LoGoNet: Towards Accurate 3D Object Detection with Local-to-Global Cross-Modal Fusion

LiDAR-camera fusion methods have shown impressive performance in 3D object detection. Recent advanced multi-modal methods mainly perform global fusion, where image features and point cloud features are fused across the whole scene. Such practice lacks fine-grained region-level information, yielding suboptimal fusion performance. In this paper, we present the novel Local-to-Global fusion network (LoGoNet), which performs LiDAR-camera fusion at both local and global levels. Concretely, the Global Fusion (GoF) of LoGoNet is built upon previous literature, while we exclusively use point centroids to more precisely represent the position of voxel features, thus achieving better cross-modal alignment. As to the Local Fusion (LoF), we first divide each proposal into uniform grids and then project these grid centers to the images. The image features around the projected grid points are sampled to be fused with position-decorated point cloud features, maximally utilizing the rich contextual information around the proposals.
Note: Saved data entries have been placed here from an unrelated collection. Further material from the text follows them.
First-principles data

r2SCAN+rVV10 predicts that Rb4BeNb2Te8 (space group P-1, triclinic) has a mean surface energy of the equilibrium shape of 0.19 J/m², a share of the equilibrium shape on its main form of face of 29 %, a flatness of the equilibrium shape of 1.13, an elongation of the equilibrium shape of 1.31, a sphericity of the equilibrium shape of 0.87 and a formation energy of a 5 nm particle of -0.720 eV per atom.
DFT-r2SCAN gives a (100)-oriented surface of La2ZnP4 (space group P21, monoclinic) an ionization energy of 3.06 eV.
r2SCAN+rVV10 gives CsCuSiS3 (space group C2/m, monoclinic) a bulk modulus of 14 GPa.
G₀W₀@r2SCAN (with r2SCAN's spin-orbit coupling added) gives LaYS4 (space group P21) a calculated least direct gap by G0W0 with spin-orbit coupling of 2.01 eV and a calculated excess of the least direct gap over the band gap by G0W0 with spin-orbit coupling of 0.76 eV.
HSEsol predicts that Mg7Be15Ga2Te24 (space group P1, triclinic) has a volume of 25.4 Å³/atom.
DFT-HSE06 gives AgAlO2 (space group P63/mmc) a calculated least direct gap of 4.09 eV and a calculated band gap with spin-orbit coupling of 2.84 eV. When AgAlO2 (orthorhombic β, Pna21) is measured, the band gap is 2.95 eV.
r2SCAN+U predicts that Li4Fe3Cr3V2O16 (space group P-1) has a net magnetic moment of 0.00 μB/atom.
r2SCAN+rVV10 predicts that MgCd2Te3 (space group Cmc21) has a volume of 34.2 Å³/atom.
DFT-r2SCAN gives CaFe2B4 (space group Immm) a formation energy of -0.14 eV/atom.
r2SCAN+rVV10 predicts that HgZn2BeTe4 (space group P-42m, tetragonal) has a shear modulus of 23 GPa and a Young's modulus of 61 GPa.
DFT-r2SCAN gives the (132) surface of Pd3Au3Zn2Al4 (space group Immm) a work function of 4.80 eV.
DFT-r2SCAN gives Co3PtCu2 (space group P-3m1, trigonal) a formation energy of -0.02 eV/atom.
DFT-r2SCAN gives V2Ag6C (space group P-3m1) a net magnetic moment of 0.00 μB/atom.
DFT-r2SCAN gives a (116)-oriented surface of NdCo2Si2 (space group I4/mmm, tetragonal) (no spin) a surface energy of 1.83 J/m2.
r2SCANh predicts that Mg23CdN16 (space group P1) has a formation energy of -0.86 eV/atom.
DFT-HSE06 predicts that SrRu8O20 (space group P-421m, tetragonal) has a calculated band gap of 0.51 eV.
DFT-r2SCAN predicts that rutile-type ZrO2 (space group P42/mnm, tetragonal) has a net magnetic moment of 0.00 μB/atom.
DFT-HSE06 gives C51S (space group R3, rhombohedral) a density of 3.58 g/cm³ and an energy above competing phases of 278 meV/atom.
r2SCAN+U gives Cu2ScO4 (space group C2/c, monoclinic) a bulk modulus of 185 GPa.
DFT-HSE06 predicts that PbBi6O4(PO4)4 (space group P-1, triclinic) has a formation energy of -1.81 eV/atom.
DFT-r2SCAN gives Ta13Sn2C12 (space group P-3m1, trigonal) a volume of 12.7 Å³/atom.
the study of adsorption in BEEF-vdW (on RPBE's structures) gives a (11-20)-oriented surface of millerite (NiS) (slab: large) a spread of the adsorption energy of H over BEEF-vdW's ensemble of 0.11 eV, a spread of the adsorption energy of S over BEEF-vdW's ensemble of 0.20 eV and a spread of the adsorption energy of H less that of S over BEEF-vdW's ensemble of 0.25 eV.
r2SCAN+rVV10 gives a neutral Te vacancy in Na16Hg3Te8 (space group I4/mmm) a change of the net moment by a vacancy of 0.00 μB.
DFT-r2SCAN gives Hf2SnO5 (space group P-1, triclinic) a net magnetic moment of 0.00 μB/atom.
DFT-r2SCAN gives Hf6Ta3Sn4C6 (space group R-3m, rhombohedral) a volume of 15.7 Å³/atom.
DFT-r2SCAN gives Ga2TiO5 (space group Pnma, orthorhombic) a bulk modulus of 196 GPa.
DFT-r2SCAN gives In2SiB6O12 (space group R-3, rhombohedral) a density of 3.60 g/cm³, an energy above competing phases of 88 meV/atom and a cohesive energy of 6.16 eV/atom.
the study of a defect in DD-RSH-CAM (with r2SCAN's lattice and size correction) predicts that hydrogen at an interstitial site in wolframite-type MgWO4 (space group P2/c, monoclinic) has a formation energy of interstitial H⁺ at the valence-band top, from H2 gas, by DD-RSH-CAM of -3.71 eV.
r2SCAN+rVV10 gives MgSnTe2 (space group R-3m) a density of 5.67 g/cm³, an energy above competing phases of 54 meV/atom, a cohesive energy of 3.18 eV/atom and a states at Fermi level of 0.02 per eV per atom.
DFT-r2SCAN gives the (110) surface of Ti7Ru3Pt6N3 (space group Pm-3m) a surface energy of 2.59 J/m2.
DFT-HSE06 gives AlVN2 (space group P63/mmc, hexagonal) a calculated least direct gap of 1.83 eV.
r2SCAN+rVV10 gives montroydite (HgO) (space group Pnma, orthorhombic) a density of 11.23 g/cm³ and a cohesive energy of 2.24 eV/atom. Experimentally, it has a density of 11.14 g/cm³ (293 K, red form) and a cohesive energy of 400 kJ/mol (heats of formation).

Within r2SCAN, the (010) facet of AlInSc2YN5 in Imm2, No. 44 (9.2 Å film) is found to have a VBM depth below vacuum of 3.92 eV. Within MS2, a neutral germanium-site vacancy (next to 1 Ge and 3 Si) in SiGe in P3m1, No. 156 (32-atom cell) is found to have a calculated occupied-unoccupied gap of 0.000 eV. Cobalt at the chromium position in cadmium chromium sulfide thiospinel (25% Co) was studied in PBEsol, where its M_tot per cell equals 9 μB and its maximum atom-resolved spin moment equals 2.626 μB. Within PBEsol, the (100) facet of SnHfSr2O6 in I4/m, No. 87 (5.7 Å film) is found to have a VBM depth below vacuum of 5.44 eV. Within LDA, SnHfTe2S2 in P2/m, No. 10 is found to have a near-Fermi-level density of states (DOS, window half-width ≈ 0.4 eV) of 0.305 states/eV per atom. Within PBE+D3(BJ), VWS3Se in P3m1, No. 156 is found to have an a-axis lattice constant of 3.176 Å and a length of lattice vector c of 12.10 Å. Within PBE+D3(BJ), a two-dimensional (2D) nanosheet of 4H-gallium selenide (3 layers) is found to have a VBM depth below vacuum of 5.32 eV. Experimentally, GaSe (P-6m2) has an ionisation energy of 5.4 eV (ultraviolet photoemission in ultrahigh vacuum). Within PBE, tungsten at the niobium position in NbTa3C4 in Pm-3m, No. 221 (1 in 4) is found to have an a-axis lattice constant of 4.469 Å, an average of the 6 shortest interatomic distances from the doping site of 2.216 Å and a volume change per atom of -0.485 %. The (11-20) surface of CaCd2As2 in P-3m1 (4.5 Å film) was studied in HSE06@PBE, where its calculated lowest direct bandgap equals 1.581 eV. The (10-11) surface of hcp Rh in P63/mmc (12.3 Å film) was studied in PBEsol, where its near-Fermi-level density of states (DOS, window half-width ≈ 0.2 eV) equals 1.675 states/eV per atom. Within rev-vdW-DF2, the (010) facet of CGeSi4 in Imm2, No. 44 (7.2 Å film) is found to have a near-Fermi-level density of states (DOS, window half-width ≈ 0.2 eV) of 0.221 states/eV per atom. Within PBE+D3(BJ), a neutral Mg vacancy (site 1 of 2) in Mg2GeSiN4 in P21 (32-atom cell) is found to have a M_tot per cell of 2 μB and a maximum atom-resolved spin moment of 0.435 μB. ScBiSTe2 in R3m, No. 160 was studied in HSE06, where its calculated lowest direct bandgap equals 0.937 eV. Within r2SCAN, the neutral hydrogen interstitial in SnHfSi2O8 in I-4m2, No. 119 (36-atom cell) is found to have a calculated width of the largest electronic gap close to E_F of 3.136 eV and a calculated occupied-unoccupied gap of 0.000 eV. The neutral hydrogen interstitial in alpha-tellurium dioxide (24-atom cell, O-rich) was studied in PBE, where its defect formation energy equals 1.11 eV. Within r²SCAN+D3(BJ), a two-dimensional (2D) nanosheet of Sn2S3Se in C2/m, No. 12 (1 layer) (remark: doubtful) is found to have a conduction band minimum below the vacuum level of 5.29 eV. The (001) facet of C49 titanium disilicide (8.9 Å film) was studied in PBE, where its γ_surf equals 1.58 J m⁻². Within PBEsol, a neutral arsenic-on-silicon antisite in Cs2SiAs2 in Ibam, No. 72 (30-atom cell) is found to have a M_tot per cell of 0.998 μB and a maximum atom-resolved spin moment of 0.064 μB. The (110) facet of rutile-type silica (11.9 Å film) was studied in rigid-ion Morse (force field), where its γ_surf equals 1.82 J m⁻². Experimentally, SiO2 (amorphous) has a mean surface energy of 0.259 J/m² (296 K, heat of solution). Within PBE, neutral interstitial nitrogen in rock-salt titanium nitride (32-atom cell) is found to have a largest displacement of a host atom of 0.648 Å. The (110) facet of body-centered tetragonal zinc oxide (13.7 Å film) was studied in PBEsol, where its conduction band minimum below the vacuum level equals 4.99 eV. Experiment gives ZnO (P63mc) an electron affinity of 4.2 eV. Within PBEsol, the (100) facet of PtCoGeSi in P2_1, No. 4 (14.4 Å film) is found to have a work function Φ of 4.74 eV. Within PET-OMat-S+D3(BJ) (machine-learned potential), a two-dimensional (2D) nanosheet of W2Se3S in Cm, No. 8 (1 layer) is found to have a cleavage energy E_cl of 0.53 J m⁻². Within r2SCAN, the (11-20) facet of theta-tantalum nitride in P-6m2, No. 187 (5.9 Å film) is found to have a calculated VBM–CBM gap of 0.00 eV. As measured, bulk TaN (ε, hexagonal B35) has a band gap of 0 eV (a metal, no gap). The (0001) facet of hcp cobalt (18.1 Å film) was studied in LDA, where its calculated VBM–CBM gap equals 0.00 eV. In experiments on bulk Co (P63/mmc), the band gap is 0 eV (a metal, no gap). CuPtHf2 in P4/mmm, No. 123 was studied in r2SCAN, where its mean atomic volume equals 17.4 Å3/atom. Within PBE, the neutral hydrogen interstitial in Ti5Ge3 in P6_3/mcm, No. 193 (32-atom cell) is found to have a largest displacement of a host atom of 0.010 Å. Within LDA, fcc nickel is found to have a near-Fermi-level density of states (DOS, window half-width ≈ 0.4 eV) of 1.550 states/eV per atom, a degree of spin polarisation around E_F of -58.62 % and a maximum atom-resolved spin moment of 0.610 μB. When it is measured, the ordered moment is 0.62 μB (for Ni, neutron scattering). Hg substituting for Zn in Ba2ZnSb2 in C2/c (1 in 6) was studied in PBE (remark: doubtful: it includes the strain energy of another functional's geometry), where its substitution energy E_sub equals -0.08 eV. The (0001) facet of eta-Ni3Ti in P6_3/mmc, No. 194 (6.2 Å film) was studied in PBE, where its mean nearest-neighbour (NN) spacing equals 2.502 Å, its slab thickness between the outermost nuclei equals 4.096 Å and its minimum distance between any two atoms equals 2.492 Å. Within LDA, a thin film exposing the (0001) face of RhPt2 (about 14 Å thick ({111} on the underlying cubic axes)) is found to have a work function Φ of 5.99 eV. A two-dimensional (2D) nanosheet of In2SeS in P-3m1, No. 164 (2 layers) was studied in r²SCAN+D4, where its cleavage energy E_cl equals 0.21 J m⁻².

The Feature Dynamic Aggregation (FDA) module is further proposed to achieve information interaction between these locally and globally fused features, thus producing more informative multi-modal features. Extensive experiments on both Waymo Open Dataset (WOD) and KITTI datasets show that LoGoNet outperforms all state-of-the-art 3D detection methods. Notably, LoGoNet ranks 1st on Waymo 3D object detection leaderboard and obtains 81.02 mAPH (L2) detection performance. It is noteworthy that, for the first time, the detection performance on three classes surpasses 80 APH (L2) simultaneously. Code will be available at \url{https://github.com/sankin97/LoGoNet}.

翻译：激光雷达与相机融合方法在三维物体检测中展现出显著性能。当前先进的多模态方法主要采用全局融合策略，即在整个场景中融合图像特征与点云特征。然而，此类方法缺乏细粒度的区域级信息，导致融合性能欠佳。本文提出新型局部到全局融合网络（LoGoNet），该网络在局部与全局两个层面实现激光雷达-相机融合。具体而言，LoGoNet的全局融合模块（GoF）基于现有文献构建，但本文独创性地采用点质心来更精确地表示体素特征的位置，从而实现更优的跨模态对齐。对于局部融合模块（LoF），我们首先将每个提议区域划分为均匀网格，随后将这些网格中心投影至图像平面。通过采样投影网格点周围的图像特征，将其与位置增强后的点云特征相融合，从而最大化利用提议区域周围的丰富上下文信息。进一步提出的特征动态聚合模块（FDA）可实现局部与全局融合特征间的信息交互，由此生成更具信息量的多模态特征。在Waymo公开数据集（WOD）与KITTI数据集上的大量实验表明，LoGoNet的性能超越了所有现有最优的三维检测方法。值得注意的是，LoGoNet在Waymo三维物体检测排行榜上位列第一，取得了81.02 mAPH（L2）的检测性能。尤为突出的是，该网络首次使三个类别的检测性能同时超过80 APH（L2）。代码将发布于\url{https://github.com/sankin97/LoGoNet}。